As higher education has itself become more single-minded in its ideology, it has also become more aggressive in its incorporation of partisan agendas. It has become more of a political arm of a defined ideology than an impartial forum dedicated to the pursuit of truth. Political activism has infused the mission and functioning of the university. And while universities are certainly free to adopt such a mission, they are not entitled under the 1915 Declaration or the rulings of the U.S. Supreme Court to claim the protections of academic freedom for such a mission.
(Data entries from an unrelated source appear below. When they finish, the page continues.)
Relaxed surfaces of CrFePO5 (Pnnm)

Miller indices refer to the conventional cell with roughly a = 7.9 Å, b = 8.2 Å, c = 5.9 Å. A slab's termination, or an adsorbate's site, needn't be the most stable one. Unless it was free, the lattice is the bulk crystal's, which may come from another functional.

A (101) slab with OH added as an adsorbate (Cr16Fe16HO81P16, net moment 1 μB), relaxed in r2SCAN+U with the first 44 atoms held:
130
Lattice="12.9657 0 0 2.5041 12.7249 0 0 0 23.0519" pbc="T T F"
O 5.427 2.803 5.977
O 10.284 4.787 5.986
O 13.165 9.164 5.981
O 5.053 11.149 5.984
O 4.661 0.355 6.148
O 2.503 10.869 6.15
O 7.734 4.507 6.15
O 12.397 6.717 6.152
Cr 5.843 4.535 6.807
Cr 12.066 4.857 6.812
Cr 13.578 10.897 6.809
Cr 6.836 11.22 6.81
P 5.24 1.571 6.858
P 9.037 4.838 6.865
P 12.974 7.933 6.864
P 3.806 11.201 6.863
O 6.621 1.156 7.444
O 11.797 3.055 7.435
O 4.027 4.624 7.433
O 6.569 9.419 7.435
O 11.762 10.986 7.434
Fe 10.273 12.202 7.446
Fe 12.703 1.361 7.456
Fe 2.538 5.84 7.452
O 8.893 6.268 7.463
O 14.351 7.516 7.458
Fe 7.474 7.724 7.456
O 3.662 12.63 7.461
O 11.207 0.123 7.87
O 1.035 4.612 7.867
O 5.981 6.484 7.869
O 8.771 10.976 7.867
O 4.296 1.948 8.074
O 9.225 3.832 8.076
O 12.026 8.312 8.076
O 3.995 10.196 8.075
O 8.873 0.837 8.403
O 1.294 2.185 8.392
O 6.234 3.815 8.433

The IDA marks the first attempt by a state legislature to achieve intellectual diversity in state universities that have grown steadily hostile towards respect for free speech and debate, especially involving ideas that question the prevailing political orientation of academe. In a great irony, it is the legislature that is coming to the rescue of open debate and the university that is trying to stifle that debate. This marks a reversal of the 1950s and 1960s, when the constitutional foundations of a right of academic freedom were established.
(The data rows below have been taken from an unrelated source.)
Relaxed structures from a DFT study of the fcc Cu(111) / P-3m1 Pt2Al3(11-20) junction

They can include metastable forms and reference structures, such as a clean host or a free molecule. Learned potentials proposed many of the starting structures, and made any amorphous part.

The stack (Al45Cu100Pt30), relaxed in r2SCAN under constraints:
175
Lattice="8.8565 0 0 -0.0385 12.6662 0 0 0 32" pbc="T T F"
Cu 1.534 0.024 6.5
Cu 5.962 0.024 6.5
Cu 3.744 1.29 6.5
Cu 8.172 1.29 6.5
Cu 1.526 2.557 6.5
Cu 5.955 2.557 6.5
Cu 3.737 3.823 6.5
Cu 8.165 3.823 6.5
Cu 1.519 5.09 6.5
Cu 5.947 5.09 6.5
Cu 3.729 6.357 6.5
Cu 8.157 6.357 6.5
Cu 1.511 7.623 6.5
Cu 5.939 7.623 6.5
Cu 3.721 8.89 6.5
Cu 8.149 8.89 6.5
Cu 1.503 10.156 6.5
Cu 5.931 10.156 6.5
Cu 3.713 11.423 6.5
Cu 8.142 11.423 6.5
Cu 2.998 0.019 8.555
Cu 7.427 0.019 8.555
Cu 0.78 1.285 8.555
Cu 5.209 1.285 8.555
Cu 2.991 2.552 8.555
Cu 7.419 2.552 8.555
Cu 0.773 3.819 8.555
Cu 5.201 3.819 8.555
Cu 2.983 5.085 8.555
Cu 7.411 5.085 8.555
Cu 0.765 6.352 8.555
Cu 5.193 6.352 8.555
Cu 2.975 7.619 8.555
Cu 7.404 7.619 8.555
Cu 0.757 8.885 8.555
Cu 5.186 8.885 8.555
Cu 2.968 10.152 8.555
Cu 7.396 10.152 8.555
Cu 0.75 11.418 8.555
Cu 5.178 11.418 8.555
Cu 0.037 0.018 10.6
Cu 4.467 0.028 10.609
Cu 2.245 1.293 10.6
Cu 6.671 1.28 10.602
Cu 0.029 2.542 10.592
Cu 4.443 2.561 10.603
Cu 2.243 3.83 10.598
Cu 6.666 3.809 10.592
Cu 0.029 5.077 10.598
Cu 4.453 5.096 10.611
Cu 6.667 6.342 10.595
Cu 2.235 6.367 10.611
Cu 0.026 7.618 10.604
Cu 4.443 7.629 10.605
Cu 2.229 8.906 10.61
Cu 6.664 8.878 10.598
Cu 0.01 10.159 10.609
Cu 4.439 10.16 10.601
Cu 2.22 11.43 10.611
Cu 6.644 11.419 10.613
Cu 5.877 2.528 12.637
Cu 1.491 2.581 12.64
Cu 8.137 3.788 12.637
Cu 8.156 6.331 12.641
Cu 5.921 7.589 12.637
Cu 5.922 10.118 12.645
Cu 1.494 0.044 12.665
Cu 5.931 0.01 12.687
Cu 3.69 1.296 12.668
Cu 8.118 1.265 12.65
Cu 3.71 3.845 12.68
Cu 5.94 5.043 12.651
Cu 1.5 5.102 12.661
Cu 3.702 6.367 12.67
Cu 1.519 7.669 12.677
Cu 3.713 8.906 12.673
Cu 8.157 8.878 12.656
Cu 1.468 10.185 12.683
Cu 3.692 11.438 12.663
Cu 8.108 11.429 12.677
Cu 7.255 2.502 14.638
Cu 7.407 7.592 14.646
Cu 2.93 0.029 14.728
Cu 0.683 1.402 14.674
Cu 2.931 2.632 14.689
Cu 0.711 3.902 14.718
Cu 7.446 5.061 14.688
Cu 5.215 6.217 14.651
Cu 0.822 6.49 14.676
Cu 5.199 8.817 14.719
Cu 7.43 10.107 14.692
Cu 2.933 10.184 14.687
Cu 5.22 11.326 14.68
Cu 0.671 11.534 14.748
Cu 7.373 0.017 14.847
Cu 5.097 1.181 14.753
Cu 5.165 3.766 14.805
Cu 2.944 5.113 14.771
Cu 3.027 7.666 14.782
Cu 0.765 8.967 14.85
Al 5.732 2.194 16.871
Al 1.85 3.555 16.908
Al 6.424 5.056 16.923
Al 2.536 6.466 16.881
Al 3.58 9.276 16.92
Al 8.545 10.623 16.878
Al 0.729 0.815 17.035
Pt 3.241 1.487 16.964
Pt 8.208 2.862 16.961
Pt 0.092 5.673 16.965
Pt 5.056 7.157 16.973
Pt 6.084 9.992 16.954
Pt 2.144 11.293 16.953
Al 4.646 12.014 16.956
Al 7.57 7.731 17.073
Al 2.708 0.056 19.018
Pt 5.169 0.805 19.042
Al 7.684 1.419 19.023
Al 3.592 2.963 19.024
Pt 6.107 3.593 19.014
Al 8.577 4.283 19.026
Pt 2.181 5.016 19.016
Al 4.692 5.654 19.021
Al 0.604 7.174 19.032
Pt 3.116 7.811 19.043
Al 5.57 8.575 19.023
Pt 8.063 9.243 19.04
Al 1.731 9.854 19.029
Al 6.52 11.423 19.028
Pt 0.186 12.019 19.047
Al 0.649 0.86 21.14
Pt 3.168 1.491 21.143
Pt 8.086 2.9 21.147
Al 1.754 3.528 21.135
Al 6.535 5.083 21.132
Pt 0.202 5.707 21.148
Pt 5.118 7.12 21.142
Al 7.637 7.747 21.142
Al 3.567 9.304 21.144
Al 4.684 11.975 21.141
Al 5.633 2.192 21.153
Al 2.656 6.418 21.151
Pt 6.09 9.932 21.151
Al 8.555 10.636 21.162
Pt 2.163 11.347 21.15
Al 2.682 0.084 23.253
Pt 5.14 0.794 23.253
Al 7.665 1.415 23.253
Al 3.591 2.974 23.253
Pt 6.115 3.596 23.253
Al 8.574 4.306 23.253
Pt 2.175 5.016 23.253
Al 4.7 5.637 23.253
Al 0.626 7.196 23.253
Pt 3.15 7.818 23.253
Al 5.609 8.528 23.253
Pt 8.067 9.238 23.253
Al 1.735 9.859 23.253
Al 6.517 11.418 23.253
Pt 0.185 12.04 23.253
Al 0.645 0.863 25.369
Pt 3.17 1.485 25.369
Al 5.628 2.195 25.369
Pt 8.086 2.905 25.369
Al 1.755 3.526 25.369
Al 6.536 5.085 25.369
Pt 0.205 5.707 25.369
Al 2.663 6.417 25.369
Pt 5.121 7.127 25.369
Al 7.646 7.748 25.369
Al 3.571 9.307 25.369
Pt 6.096 9.929 25.369
Al 8.555 10.639 25.369
Pt 2.156 11.349 25.369
Al 4.681 11.97 25.369

The stack (Al45Cu100Pt30), relaxed in r2SCAN under constraints:
175
Lattice="8.8565 0 0 -0.0385 12.6662 0 0 0 32" pbc="T T F"
Cu 1.534 0.024 6.5
Cu 5.962 0.024 6.5
Cu 3.744 1.29 6.5
Cu 8.172 1.29 6.5
Cu 1.526 2.557 6.5
Cu 5.955 2.557 6.5
Cu 3.737 3.823 6.5
Cu 8.165 3.823 6.5
Cu 1.519 5.09 6.5
Cu 5.947 5.09 6.5
Cu 3.729 6.357 6.5
Cu 8.157 6.357 6.5
Cu 1.511 7.623 6.5
Cu 5.939 7.623 6.5
Cu 3.721 8.89 6.5
Cu 8.149 8.89 6.5
Cu 1.503 10.156 6.5
Cu 5.931 10.156 6.5
Cu 3.713 11.423 6.5
Cu 8.142 11.423 6.5
Cu 2.998 0.019 8.555
Cu 7.427 0.019 8.555
Cu 0.78 1.285 8.555
Cu 5.209 1.285 8.555
Cu 2.991 2.552 8.555
Cu 7.419 2.552 8.555
Cu 0.773 3.819 8.555
Cu 5.201 3.819 8.555
Cu 2.983 5.085 8.555
Cu 7.411 5.085 8.555
Cu 0.765 6.352 8.555
Cu 5.193 6.352 8.555
Cu 2.975 7.619 8.555
Cu 7.404 7.619 8.555
Cu 0.757 8.885 8.555
Cu 5.186 8.885 8.555
Cu 2.968 10.152 8.555
Cu 7.396 10.152 8.555
Cu 0.75 11.418 8.555
Cu 5.178 11.418 8.555
Cu 0.039 0.026 10.602
Cu 4.463 0.012 10.604
Cu 2.237 1.29 10.608
Cu 6.679 1.278 10.595
Cu 4.457 2.538 10.593
Cu 0.034 2.564 10.602
Cu 2.243 3.821 10.608
Cu 6.671 3.814 10.596
Cu 0.019 5.098 10.605
Cu 4.452 5.07 10.592
Cu 2.229 6.357 10.597
Cu 6.671 6.353 10.598
Cu 0.018 7.639 10.609
Cu 4.454 7.606 10.598
Cu 2.232 8.889 10.599
Cu 6.657 8.892 10.611
Cu 4.44 10.149 10.613
Cu 0.012 10.163 10.614
Cu 2.223 11.421 10.608
Cu 6.649 11.421 10.604
Cu 8.145 1.313 12.647
Cu 5.932 2.529 12.636
Cu 5.928 5.082 12.633
Cu 3.694 6.312 12.631
Cu 3.721 8.841 12.645
Cu 1.497 0.014 12.666
Cu 5.913 0.009 12.656
Cu 3.679 1.259 12.652
Cu 1.501 2.566 12.686
Cu 3.723 3.766 12.652
Cu 8.13 3.838 12.66
Cu 1.477 5.082 12.651
Cu 8.157 6.399 12.668
Cu 1.503 7.624 12.662
Cu 5.944 7.608 12.658
Cu 8.12 8.916 12.686
Cu 1.49 10.155 12.664
Cu 5.919 10.171 12.678
Cu 3.695 11.4 12.683
Cu 8.115 11.447 12.675
Cu 2.951 4.928 14.642
Cu 7.326 0.129 14.681
Cu 0.75 1.306 14.687
Cu 5.069 1.285 14.66
Cu 7.373 2.617 14.726
Cu 5.242 3.823 14.671
Cu 7.41 5.246 14.667
Cu 5.124 6.355 14.66
Cu 2.974 7.548 14.72
Cu 0.746 8.863 14.684
Cu 5.256 8.886 14.678
Cu 3.027 10.044 14.679
Cu 0.72 11.406 14.73
Cu 2.952 2.487 14.842
Cu 0.7 3.809 14.751
Cu 0.796 6.362 14.758
Cu 7.399 7.695 14.843
Cu 7.374 10.267 14.77
Cu 5.15 11.432 14.845
Cu 2.897 12.567 14.752
Al 3.739 0.835 16.872
Al 8.704 2.207 16.896
Al 0.657 5.082 16.887
Al 1.564 7.915 16.898
Al 6.524 9.278 16.879
Pt 1.262 0.158 16.962
Pt 6.204 1.483 16.953
Al 4.502 3.707 16.984
Pt 7.034 4.291 16.971
Pt 3.17 5.819 16.98
Al 5.695 6.387 17.021
Pt 4.066 8.626 16.959
Pt 0.138 9.954 16.956
Al 2.643 10.652 17.004
Al 7.575 12.124 17.008
Al 5.708 0.055 19.026
Al 1.623 1.612 19.027
Pt 4.142 2.231 19.026
Al 6.62 2.906 19.028
Pt 0.221 3.66 19.026
Al 2.732 4.301 19.025
Al 7.506 5.812 19.029
Pt 1.161 6.456 19.032
Al 3.62 7.211 19.032
Pt 6.103 7.882 19.032
Al 8.624 8.503 19.027
Al 4.546 10.061 19.029
Al 0.681 11.389 19.018
Pt 3.151 12.115 19.049
Pt 7.066 10.665 19.05
Pt 1.2 0.132 21.149
Al 8.646 2.171 21.142
Al 4.572 3.725 21.137
Pt 7.095 4.35 21.148
Pt 3.154 5.764 21.146
Al 5.675 6.389 21.141
Al 1.603 7.946 21.143
Pt 0.197 9.987 21.15
Al 2.716 10.616 21.144
Al 7.498 12.167 21.144
Al 3.665 0.834 21.16
Pt 6.121 1.542 21.152
Al 0.695 5.059 21.153
Pt 4.129 8.574 21.154
Al 6.588 9.28 21.162
Al 5.701 0.057 23.257
Al 1.626 1.616 23.257
Pt 4.151 2.237 23.257
Al 6.61 2.947 23.257
Pt 0.211 3.658 23.257
Al 2.736 4.279 23.257
Al 7.518 5.838 23.257
Pt 1.186 6.46 23.257
Al 3.645 7.17 23.257
Pt 6.103 7.88 23.257
Al 8.628 8.501 23.257
Al 4.553 10.06 23.257
Pt 7.078 10.682 23.257
Al 0.68 11.392 23.257
Pt 3.138 12.102 23.257
Pt 1.206 0.126 25.373
Al 3.664 0.836 25.373
Pt 6.122 1.546 25.373
Al 8.647 2.168 25.373
Al 4.572 3.727 25.373
Pt 7.097 4.348 25.373
Al 0.699 5.059 25.373
Pt 3.157 5.769 25.373
Al 5.682 6.39 25.373
Al 1.607 7.949 25.373
Pt 4.132 8.571 25.373
Al 6.59 9.281 25.373
Pt 0.192 9.991 25.373
Al 2.717 10.612 25.373
Al 7.499 12.171 25.373

The stack (Al45Cu99Pt30), relaxed in r2SCAN under constraints:
174
Lattice="8.8565 0 0 -0.0385 12.6662 0 0 0 32" pbc="T T F"
Cu 1.534 0.024 6.5
Cu 5.962 0.024 6.5
Cu 3.744 1.29 6.5
Cu 8.172 1.29 6.5
Cu 1.526 2.557 6.5
Cu 5.955 2.557 6.5
Cu 3.737 3.823 6.5
Cu 8.165 3.823 6.5
Cu 1.519 5.09 6.5
Cu 5.947 5.09 6.5
Cu 3.729 6.357 6.5
Cu 8.157 6.357 6.5
Cu 1.511 7.623 6.5
Cu 5.939 7.623 6.5
Cu 3.721 8.89 6.5
Cu 8.149 8.89 6.5
Cu 1.503 10.156 6.5
Cu 5.931 10.156 6.5
Cu 3.713 11.423 6.5
Cu 8.142 11.423 6.5
Cu 2.998 0.019 8.555
Cu 7.427 0.019 8.555
Cu 0.78 1.285 8.555
Cu 5.209 1.285 8.555
Cu 2.991 2.552 8.555
Cu 7.419 2.552 8.555
Cu 0.773 3.819 8.555
Cu 5.201 3.819 8.555
Cu 2.983 5.085 8.555
Cu 7.411 5.085 8.555
Cu 0.765 6.352 8.555
Cu 5.193 6.352 8.555
Cu 2.975 7.619 8.555
Cu 7.404 7.619 8.555
Cu 0.757 8.885 8.555
Cu 5.186 8.885 8.555
Cu 2.968 10.152 8.555
Cu 7.396 10.152 8.555
Cu 0.75 11.418 8.555
Cu 5.178 11.418 8.555
Cu 0.047 0.026 10.603
Cu 4.481 0.014 10.613
Cu 2.27 1.267 10.608
Cu 6.688 1.303 10.612
Cu 4.463 2.548 10.619
Cu 0.04 2.557 10.598
Cu 2.239 3.811 10.612
Cu 6.668 3.825 10.611
Cu 0.021 5.09 10.603
Cu 4.443 5.075 10.603
Cu 2.226 6.34 10.597
Cu 6.65 6.356 10.596
Cu -0.008 7.623 10.597
Cu 4.436 7.607 10.592
Cu 2.219 8.869 10.585
Cu 6.649 8.897 10.596
Cu 4.44 10.143 10.595
Cu 0.009 10.155 10.602
Cu 2.226 11.405 10.6
Cu 6.654 11.433 10.609
Cu 1.533 2.486 12.644
Cu 3.668 6.323 12.647
Cu 1.423 7.584 12.621
Cu 5.893 7.649 12.633
Cu 3.683 8.86 12.632
Cu 1.497 10.102 12.64
Cu 5.975 0.068 12.679
Cu 3.76 1.233 12.702
Cu 8.183 1.292 12.669
Cu 5.924 2.574 12.693
Cu 3.697 3.802 12.688
Cu 8.148 3.826 12.652
Cu 1.487 5.06 12.674
Cu 5.896 5.103 12.66
Cu 8.092 6.353 12.654
Cu 8.112 8.907 12.668
Cu 5.9 10.182 12.658
Cu 3.702 11.407 12.658
Cu 8.126 11.428 12.658
Cu 1.511 12.638 12.663
Cu 2.795 7.569 14.617
Cu 0.755 11.258 14.628
Cu 0.819 1.163 14.708
Cu 3.031 2.431 14.691
Cu 7.415 2.571 14.679
Cu 0.847 3.694 14.662
Cu 5.11 3.93 14.744
Cu 7.34 5.066 14.707
Cu 0.644 6.223 14.724
Cu 5.094 6.476 14.67
Cu 7.34 7.686 14.677
Cu 5.106 8.979 14.7
Cu 2.986 10.159 14.673
Cu 7.33 10.167 14.747
Cu 5.178 11.601 14.668
Cu 7.472 0.049 14.768
Cu 2.929 5.083 14.843
Cu 0.713 8.82 14.783
Cu 5.247 1.38 14.883
Al 3.173 0.133 16.688
Al 1.242 7.225 16.843
Al 8.006 1.624 16.919
Pt 1.652 2.32 16.924
Al 4.13 2.939 16.85
Pt 6.576 3.637 16.933
Al 0.218 4.357 16.926
Pt 7.616 6.494 16.936
Pt 3.732 7.866 16.941
Al 6.224 8.558 16.883
Al 1.965 10.095 16.908
Pt 4.477 10.687 16.906
Al 6.918 11.488 16.853
Pt 0.58 12.176 16.931
Al 5.095 5.805 16.997
Al 4.942 12.176 18.949
Pt 7.532 0.145 19.007
Al 1.167 0.868 18.979
Pt 3.62 1.57 18.983
Al 6.138 2.181 19
Al 2.078 3.755 18.994
Pt 4.602 4.356 19.012
Al 7.084 5.064 18.988
Pt 0.691 5.814 19.009
Al 3.202 6.419 18.991
Al 7.968 7.973 18.993
Pt 1.629 8.607 18.979
Al 4.096 9.293 18.991
Pt 6.546 10.024 18.977
Al 0.203 10.658 18.983
Al 3.2 0.084 21.093
Al 7.982 1.639 21.101
Pt 1.644 2.264 21.112
Al 4.109 2.957 21.112
Pt 6.573 3.679 21.113
Al 0.24 4.309 21.102
Al 5.024 5.861 21.106
Pt 7.543 6.493 21.107
Al 1.152 7.195 21.115
Pt 3.604 7.902 21.11
Al 6.128 8.532 21.097
Al 2.054 10.087 21.099
Pt 4.574 10.709 21.108
Al 7.024 11.426 21.111
Pt 0.637 12.122 21.104
Pt 7.564 0.15 23.214
Al 1.165 0.86 23.214
Pt 3.624 1.57 23.214
Al 6.148 2.191 23.214
Al 2.074 3.75 23.214
Pt 4.599 4.372 23.214
Al 7.057 5.082 23.214
Pt 0.659 5.792 23.214
Al 3.183 6.413 23.214
Al 7.965 7.972 23.214
Pt 1.634 8.594 23.214
Al 4.092 9.304 23.214
Pt 6.55 10.014 23.214
Al 0.218 10.635 23.214
Al 5 12.194 23.214
Al 3.203 0.08 25.331
Al 7.984 1.639 25.331
Pt 1.653 2.261 25.331
Al 4.111 2.971 25.331
Pt 6.569 3.681 25.331
Al 0.238 4.302 25.331
Al 5.019 5.861 25.331
Pt 7.544 6.483 25.331
Al 1.146 7.193 25.331
Pt 3.604 7.903 25.331
Al 6.129 8.524 25.331
Al 2.054 10.083 25.331
Pt 4.579 10.705 25.331
Al 7.038 11.415 25.331
Pt 0.639 12.125 25.331

The stack (Al45Cu98Pt30), relaxed in r2SCAN under constraints:
173
Lattice="8.8565 0 0 -0.0385 12.6662 0 0 0 32" pbc="T T F"
Cu 1.534 0.024 6.5
Cu 5.962 0.024 6.5
Cu 3.744 1.29 6.5
Cu 8.172 1.29 6.5
Cu 1.526 2.557 6.5
Cu 5.955 2.557 6.5
Cu 3.737 3.823 6.5
Cu 8.165 3.823 6.5
Cu 1.519 5.09 6.5
Cu 5.947 5.09 6.5
Cu 3.729 6.357 6.5
Cu 8.157 6.357 6.5
Cu 1.511 7.623 6.5
Cu 5.939 7.623 6.5
Cu 3.721 8.89 6.5
Cu 8.149 8.89 6.5
Cu 1.503 10.156 6.5
Cu 5.931 10.156 6.5
Cu 3.713 11.423 6.5
Cu 8.142 11.423 6.5
Cu 2.998 0.019 8.555
Cu 7.427 0.019 8.555
Cu 0.78 1.285 8.555
Cu 5.209 1.285 8.555
Cu 2.991 2.552 8.555
Cu 7.419 2.552 8.555
Cu 0.773 3.819 8.555
Cu 5.201 3.819 8.555
Cu 2.983 5.085 8.555
Cu 7.411 5.085 8.555
Cu 0.765 6.352 8.555
Cu 5.193 6.352 8.555
Cu 2.975 7.619 8.555
Cu 7.404 7.619 8.555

Under the IDA, the South Dakota Legislature has committed itself to a more scrutinizing supervisory role over higher education. By requiring annual intellectual diversity reports from the Board of Regents, the Legislature has essentially put state universities on a kind of watch-list or probationary status. After years of steadily rejecting intellectual diversity, universities may have lost credibility regarding their commitment to free speech and academic freedom. They have, in a way, become like the southern states under the Voting Rights Act. Those states were put under judicial supervision to make sure that voting rights were respected in those states. Perhaps, as the South Dakota Legislature has recognized, universities may now have to be put under a kind of formalized public review process regarding their actions concerning free speech and academic freedom.